YOUR OBJECTIVE - List every platform that the blog post on automatic image cropping gives as a target for reformatting celebrity images.

### GIVEN TEXT

AWS Machine Learning Blog

Automatic image cropping with Amazon Rekognition

Digital publishers are continuously looking for ways to streamline and automate their media workflows in order to generate and publish new content as rapidly as they can.

Many publishers have a large library of stock images that they use for their articles. These images can be reused many times for different stories, especially when the publisher has images of celebrities. Quite often, a journalist may need to crop out a desired celebrity from an image to use for their upcoming story. This is a manual, repetitive task that should be automated. Sometimes, an author may want to use an image of a celebrity, but it contains two people and the primary celebrity needs to be cropped from the image. Other times, celebrity images might need to be reformatted for publishing to a variety of platforms like mobile, social media, or digital news. Additionally, an author may need to change the image aspect ratio or put the celebrity in crisp focus.

######
### RECORDS PROVIDED

amorphous Se49Si40Y11 oxide was studied in ML-HSE06 (remark: a learned potential made the glass), where its predicted gap with tail states equals 4.8 eV.
amorphous As12Si4Se43Te41 was studied in ML-r2SCAN+D3 (remark: a learned potential made the glass), where its predicted band gap excluding tail states equals 1.2 eV.
glassy lanthanum magnesium strontium oxynitride (La$_{0.41}$Mg$_{0.34}$Sr$_{0.25}$O$_{0.847}$N$_{0.239}$) was studied in ML-HSE06 (remark: a learned potential made the glass), where its predicted gap with tail states equals 3.0 eV.
Within ML-r2SCAN, glassy silicon tantalum oxynitride (Si$_{0.81}$Ta$_{0.19}$O$_{1.447}$N$_{0.432}$) (remark: a learned potential made the glass) is found to have a predicted gap with tail states of 2.5 eV.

- Cs3Zn2SbO6 (C2/m, monoclinic): ML-r²SCAN total (electronic + ionic) dielectric constant 12.8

######

ANSWER SECTION - Mobile, social media, digital news